Other than a wretched second half against the New York/New Jersey MetroStars a month ago, United has displayed an attractive and dominant style that has generated a countless number of scoring opportunities. However, United hasn't translated that supremacy into goals, allowing opponents to remain competitive and steal a victory or tie.

D.C. is averaging 1.17 goals per game, which is fifth best in the 10-team league. But considering the number of squandered chances, club officials believe that figure is woefully inadequate. Last weekend against winless Columbus, United scored an early goal and dictated most of the match. But its inability to stretch the lead cost it dearly as the Crew converted a controversial penalty kick in the final moments and escaped with a 1-1 tie.

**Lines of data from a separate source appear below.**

Computed values

transition-state theory on r2SCAN on r2SCAN+rVV10 geometries gives one CO2 molecule in a-SiCN:H (21 at.% H, Si₄₆N₃₂C₂₆H₂₈) (remark: not checked against measurements; the glass is a bond-switching model; for the intact gas, which may also react with the glass; may be too low, as a cell with no path isn't counted; uncertain by an order of magnitude or more; a real film may be far more permeable; in some cells the gas reacts beyond the saddle) a median log10 gas permeability over 2 cells (mol·m⁻¹·s⁻¹·Pa⁻¹, dilute limit, 25 °C) of -43.9, a median log10 gas permeability over 2 cells (mol·m⁻¹·s⁻¹·Pa⁻¹, dilute limit, 200 °C) of -33.5 and a median log10 gas permeability over 2 cells (mol·m⁻¹·s⁻¹·Pa⁻¹, dilute limit, 400 °C) of -28.2.
transition-state theory on r2SCAN+rVV10 predicts that one Ar atom in amorphous SiOCN with 11% H (modelled as Si40O40N18C10H14) (at one cell's bottleneck, in a ring of 11 Si, 2 C, 2 N and 7 O atoms, centred 2.28 Å from the nearest atom of the undisturbed glass, closest contact Ar to H 2.42 Å) (remark: not checked against measurements; the glass is a bond-switching model; uncertain by an order of magnitude or more; a real film may be far more permeable) has a decimal logarithm of the permeability P (mol m⁻¹ s⁻¹ Pa⁻¹) of that simulation cell in the dilute-gas limit at 200 °C of -17.1 and a decimal logarithm of the permeability P (mol m⁻¹ s⁻¹ Pa⁻¹) of that simulation cell in the dilute-gas limit at 400 °C of -16.2.
transition-state theory on r2SCAN+rVV10 predicts that one Cl2 molecule in porous organosilica glass (SiCOH) with Me/Si = 2/3 (simulation cell: Si₂₇C₁₈O₄₅H₅₄) (at one cell's bottleneck, centred 2.44 Å from the nearest atom of the undisturbed glass, closest contact Cl to H 2.81 Å) (remark: not checked against measurements; the glass is a bond-switching model; may hold only below about 10^4 Pa; for the intact gas, which may also react with the glass; uncertain by an order of magnitude or more; a real film may be far more permeable) has a decimal logarithm of the permeability P (mol m⁻¹ s⁻¹ Pa⁻¹) of that simulation cell in the dilute-gas limit at 25 °C of -11.5.
transition-state theory on r2SCAN on r2SCAN+rVV10 geometries predicts that one Xe atom in fluorosilicate glass (SiOF) with 7 atomic percent fluorine (model composition Si₃₆F₈O₆₈) (remark: not checked against measurements; the glass is a bond-switching model; uncertain by an order of magnitude or more; a real film may be far more permeable) has a median log10 gas permeability over 5 cells (mol·m⁻¹·s⁻¹·Pa⁻¹, dilute limit, 25 °C) of -45.5, a median log10 gas permeability over 5 cells (mol·m⁻¹·s⁻¹·Pa⁻¹, dilute limit, 200 °C) of -34.0, a median log10 gas permeability over 5 cells (mol·m⁻¹·s⁻¹·Pa⁻¹, dilute limit, 400 °C) of -28.2 and a median log10 gas permeability over 5 cells (mol·m⁻¹·s⁻¹·Pa⁻¹, dilute limit, 900 °C) of -22.2.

Calculated properties

Compound & Symmetry & Case & Functional & Magnetic moment [μB/atom] \\
\hline
Ba2CuGe2O7 & P-421m & (100) surface, 4.2 Å film & PBEsol+U & 0.08 \\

When an O atom (bonded to 1 In, 1 Ga and 1 Zn; 2.88 Å from the defect) at interstitial H (charge +1; as a hydroxyl; nearest metals In at 2.5 Å, In at 2.7 Å, In at 2.7 Å, Ga at 2.7 Å and Ga at 2.8 Å) in amorphous InGaZnO4 is calculated with LAK on r2SCAN geometries (remark: such values missed their lab check; a learned potential made the glass), the nuclear quadrupole coupling constant C_Q of ¹⁷O is 5.10 MHz.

"You can't put it on the board, you can't diagram finishing, you can't yell at someone for not finishing," veteran midfielder Ben Olsen said. "You can put them in an environment in a training session to increase their [efficiency]. That's what coach has done; he has given us the opportunity to improve, and you've just got to hope they start going in for us."

Despite being winless since a season-opening victory over defending champion San Jose on April 3, the players seem uncommonly upbeat.

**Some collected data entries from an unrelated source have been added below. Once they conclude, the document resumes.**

HfZr₂Se₆ (space group R3̄, No. 148) by r²SCAN+D3(BJ) -> volume per atom 25.4 Å^3/atom
Li₂RaGeSe₄ (space group I4̄2m, No. 121), +1.6% biaxial strain in the (001) plane by DFT (PBEsol) -> volume per atom 26.4 Å^3/atom
CaHfN₂ (space group R3̄m, No. 166) by DFT (LDA) -> volume per atom 12.4 Å^3/atom
LuYBi₂ (space group C2/m, No. 12) by DFT (r2SCAN) -> volume per atom 30.7 Å^3/atom
ordered Cd₀.₇₅Zn₀.₂₅Se₀.₇₅Te₀.₂₅ (space group Pm, No. 6), -1.6% biaxial strain in the (010) plane by DFT (r2SCAN) -> volume per atom 28.3 Å^3/atom
2H-cuprous aluminate by DFT (LDA) -> volume per atom 9.7 Å^3/atom; vs measured: volume = 9.99 Å³/atom (diffraction)
Hf2MoIn (space group P4/mmm), at 6 GPa by SCAN -> volume per atom 18.8 Å^3/atom
face-centered cubic elemental silver, +1% uniaxial strain along [110] by DFT (LDA) -> volume per atom 16.1 Å^3/atom; vs measured: unstrained Ag (Fm-3m): volume = 17.05 Å³/atom (293 K, diffraction)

r²SCAN predicts that trigonal Bi$_2$SSbTe$_2$ (P$\bar{3}$m1) has a mean atomic volume of 30 Å³ per atom.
Computed values

Within PBEsol, zinc-blende SiGe (remark: doubtful) is found to have an energy relative to the Pmma order of 9.234 meV/atom. Within GFN1-xTB (tight binding), the tin silicide SnSi [F-43m] (Pmm2 order with 100% unlike pairs) is found to have an energy relative to the Pmma order of 168.0 meV/atom. Within r2SCAN, the tantalum niobium nitride TaNbN2 [Fdd2] (remark: doubtful: it includes the strain energy of another functional's geometry) is found to have an energy relative to the Pmma order of -3.929 meV/atom. the zirconium niobium nitride ZrNbN2 [P-1] was studied in rev-vdW-DF2 (remark: doubtful: it includes the strain energy of another functional's geometry), where its energy relative to the Pmma order equals -22.13 meV/atom. the lead tin oxide PbSnO2 [P4mm] was studied in SevenNet-l3i5 (machine-learned potential) (remark: doubtful: it includes the strain energy of another functional's geometry), where its energy relative to the Pmma order equals 7.583 meV/atom.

DFT results

HSE run on Sr8SnPbO12 (R-3) (remark: doubtful: it includes the strain energy of another functional's geometry) finished: energy of mixing from Sr4SnO6 and Sr4PbO6 in the R-3c structure = 0.534 meV/atom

"There's not much frustration because we know if we keep the faith, it's going to work out," Olsen said. "Last year, if we had tied these type of games, we would be frustrated because we played just awful. Now we're playing well and getting the tie, so there's a difference there. We can fall back on how well we're playing -- there are so many more positives than negatives."

Still, United's scoring production from its forwards will need to increase. Jaime Moreno and Alecko Eskandarian haven't scored since the opener. Freddy Adu, 14, scored as a reserve in his third game and has started the past two matches, but he's still finding his way at the pro level. Veteran Ronald Cerritos has played only 74 minutes in three appearances (he scored at Los Angeles), but with the team set to play three games in eight days, he's sure to get a starting nod very soon.

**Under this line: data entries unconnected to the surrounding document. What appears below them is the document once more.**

First-principles data

crystal; space group; case; theory; remark; result
ionizing collision of an electron with a free TiF4 molecule producing TiF3 + F⁺ + 2e; -; -; ωB97M-V//ωB97X-D3(BJ); not checked against measurements; thermochemical threshold at 0 K 23.00 eV
elementary step MoO2(NH2)Cl2* → MoO2(NH)Cl2* + H* on β-Mo2N(001) (Mo/N termination); -; -; optB88-vdW//rev-vdW-DF2; this method puts whole depositions too far uphill; ΔE_rxn (species adsorbed separately) 0.51 eV
gaseous GeH2(iPr)⁺; -; singlet, cation of: dihydrido(isopropyl)germanium; ωB97X-D3(BJ); -; "Hirshfeld partial charge on germanium 0.63 e; Hirshfeld charge of each terminal hydrogen attached directly to the central germanium 0.02 e; iPr group charge (Hirshfeld) 0.34 e"
MnP-type NiSi; Pnma; Pt migration by the vacancy mechanism, path: the lowest for long-range travel along one line, on Ni's site, paired with a vacancy of Ni; PBEsol; "a rival form or path lies close; not checked against measurements"; "migration volume (positive if pressure raises the barrier) 3.1 Å3; strain derivative of the migration barrier for biaxial strain in the (001) plane (tensile positive) -18 meV/%; strain coefficient of the migration energy under uniaxial tension along [100] 22 meV/%"
otherwise clean Si(001)-2×1; -; "reaction SiH2Cl* → SiH2* + Cl* (decomposition of an adsorbed fragment; the group's Cl moves to a surface Si atom that is two bonds from its site, and its Si atom bonds to a surface Si atom that is bonded to its site) at neighbouring atoms of two dimers in one row (Si-SiH2Cl and Si-Cl), 2.36 nm² cell"; r2SCAN+rVV10; its electronic state is in doubt; "length of the newly formed Cl-Si bond in the product 2.08 angstrom; interatomic distance of the newly created Si-Si bond in the reaction product 2.32 angstrom"
dissociative attachment process e + MoSCl3 → Cl⁻ + MoSCl2 in the gas phase; -; -; CCSD(T)//ωB97X-D3(BJ); "not checked against measurements; some of this molecule's thresholds have a large triples correction"; thermochemical threshold at 0 K -0.17 eV
gaseous MoO2(acac); -; name: (acetylacetonato)dioxomolybdenum; ωB97M-V//ωB97X-D3(BJ); a ground state's spin is unsure; "C 2p character of the excess-electron orbital in the relaxed anion 64 %; O 2p character of the excess-electron orbital in the relaxed anion 21 %; H 1s character of the excess-electron orbital in the relaxed anion 8 %; √⟨r²⟩ of the excess-electron orbital at the anion's equilibrium structure 2.1 angstrom"
clean copper (111) surface; -; "reaction tBuCOOH → C5H9O2* + H* (by C-H scission; tBuCOOH = pivalic acid), 0.88 nm² supercell, gas pressure 10 Pa"; transition-state theory on optB88-vdW//r2SCAN+rVV10; "r2SCAN+rVV10 missed its lab check on sticking probabilities; with estimated vibrations"; decadic logarithm of the rate coefficient in s⁻¹ for reaction out of the adsorbed state at 250 °C -2.4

Calculated properties

| crystal | system | method | remark | result |
|---|---|---|---|---|
| amorphous phase of InGaZnO4 (270 K/ps quench) | In atom (bonded to 5 O; 3.48 Å from the defect) at an O vacancy holding one H (charge +1; as H on metal; the missing O was bonded to 2 In and 2 Zn; nearest metals Zn at 2.0 Å, Zn at 2.0 Å, In at 2.1 Å, Zn at 3.2 Å and Ga at 3.3 Å) | LAK on r2SCAN geometries | such values missed their lab check, which had only other elements; a learned potential made the glass; includes a lasting rearrangement of the glass | quadrupole coupling C_Q of ¹¹⁵In -190 MHz |
| amorphous In-Ga-Zn-O (In:Ga:Zn = 4:2:3) | In atom (bonded to 5 O and 1 H; to 6 O without the defect; 1.90 Å from the defect) at an O vacancy holding one H (charge +1; as H on metal; the missing O was bonded to 3 In and 1 Zn; nearest metals In at 2.1 Å, In at 2.3 Å, Zn at 2.4 Å, In at 2.7 Å and Zn at 3.1 Å) | r²SCAN | such values missed their lab check, which had only other elements; a learned potential made the glass | quadrupole coupling C_Q of ¹¹⁵In -114 MHz; field-gradient asymmetry η 0.76 |
| amorphous InGaO_x (In/Ga = 3/1) | In atom (bonded to 6 O; 2.63 Å from the defect) at interstitial H (charge +1; as a hydroxyl; nearest metals Ga at 2.4 Å, In at 2.5 Å, Ga at 2.5 Å, In at 2.5 Å and In at 2.6 Å) | LAK on r2SCAN geometries | such values missed their lab check, which had only other elements; a learned potential made the glass; the structure isn't a minimum in HSE06 | quadrupole coupling C_Q of ¹¹⁵In 267 MHz |
| amorphous In-Ga-Zn oxide (In:Ga:Zn = 2:1:1) | In atom (bonded to 5 O; 2.50 Å from the defect) at interstitial H (charge -1; as H on metal; nearest metals Zn at 1.7 Å, Zn at 1.7 Å, In at 2.5 Å, Ga at 3.0 Å and Zn at 3.2 Å) | r²SCAN | such values missed their lab check, which had only other elements; a learned potential made the glass; usually not the lowest form at this charge | quadrupole coupling C_Q of ¹¹⁵In 159 MHz; field-gradient asymmetry η 0.05 |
[WC] SnSiGe2 (No. 115) (remark: doubtful: it includes the strain energy of another functional's geometry): energy of mixing ΔE_mix (reference states: SiGe and SnGe, both in space group F-43m) = 42.65 meV atom⁻¹
[GFN1-xTB (tight binding)] Sn3SiGe4 (No. 215): energy of mixing ΔE_mix (reference states: SiGe and SnGe, both in space group F-43m) = -22.77 meV atom⁻¹
[PBEsol] SnSi3Ge4 (P-43m): energy of mixing ΔE_mix (reference states: SiGe and SnGe, both in space group F-43m) = 36.57 meV atom⁻¹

Simulation summary

| crystal | case | method | remark | C11 [GPa] | C12 [GPa] | C13 [GPa] | C33 [GPa] | C44 [GPa] |
|---|---|---|---|---|---|---|---|---|
| wurtzite-type Al₀.₇₅Sc₀.₂₅N with gallium substituted on 16.7% of the cation sites | (0001) film, equibiaxial strain +1%, one SQS realization (Al₂₈Sc₁₂Ga₈N₄₈), single polarization domain | r2SCAN+rVV10 | not checked against measurements | 314 | 138 | 124 | 237 | 105 |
First-principles data

1. Fe3Cr3Ge2 [P-6m2], neutral vacant Cr site, 24-atom cell, from the pure elements: MACE-MPA-0 (machine-learned potential) ΔEf 0.67 eV
2. RuTiSr2O6 [P4/mmm], La substitutional on Sr, 1 in 8: DFT (LDA) substitution energy -1.59 eV
3. ZnK4P2 [R-3m]: DFT (PBE) lattice parameter along the a axis 5.657 angstrom, c-axis lattice parameter 26.27 angstrom [experimental value: a = 5.664, c = 26.101 Å (diffraction)]
4. In2Ga3PAs4 [Cm], neutral As-on-In antisite (next to 1 As and 3 P), 30-atom cell, from the pure elements: DFT (PBEsol) ΔEf 1.75 eV
5. ThCl4 [I41/amd], (110) surface, 9.0 Å film: r2SCAN+rVV10 (remark: doubtful: it includes the strain energy of another functional's geometry) specific surface energy 0.42 J/m²
6. TiZrHf2O8 [I-4], neutral vacant O site (4-fold site), 24-atom cell: hybrid DFT (HSE06) theoretical largest energy gap near the Fermi level 3.062 eV, theoretical electronic gap between occupied and empty levels 1.579 eV
7. K2Sb2HfS6 [P-3], (10-10) slab, 5.9 Å film: DFT (PBEsol) electron affinity χ 3.53 eV
8. SnBa [Cmcm], (001) slab, 14.2 Å film: DFT (PBE) (remark: doubtful) average DOS within approximately ±0.2 eV of the Fermi level 0.496 states/eV per atom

United's leading scorer with two goals is a defensive midfielder, Dema Kovalenko, who provided both goals in a pair of 1-1 ties the past two weeks.

Nowak will have to make adjustments today because of the absence of midfielder Bobby Convey, who is sidelined indefinitely with a hamstring injury. The simplest move would be to insert rookie Josh Gros (two assists in six appearances) in Convey's place on the left flank, but Nowak is also considering using Kovalenko on the wing. He also has the option of starting three forwards, with the composed Moreno playing behind Adu and Cerritos or Eskandarian.

"We're not going to change a lot, I would expect," Nowak said. "We have a couple of options. We're going to talk and decide what to do. . . . The system -- you can put whatever you want out there -- it depends how the players execute."

United Notes: Defender Ryan Nelsen didn't practice yesterday in order to receive unspecified treatments, but is expected to start today. . . . Rookie goalkeeper Troy Perkins was loaned to the minor league Northern Virginia Royals for a pair of games in North Carolina this weekend.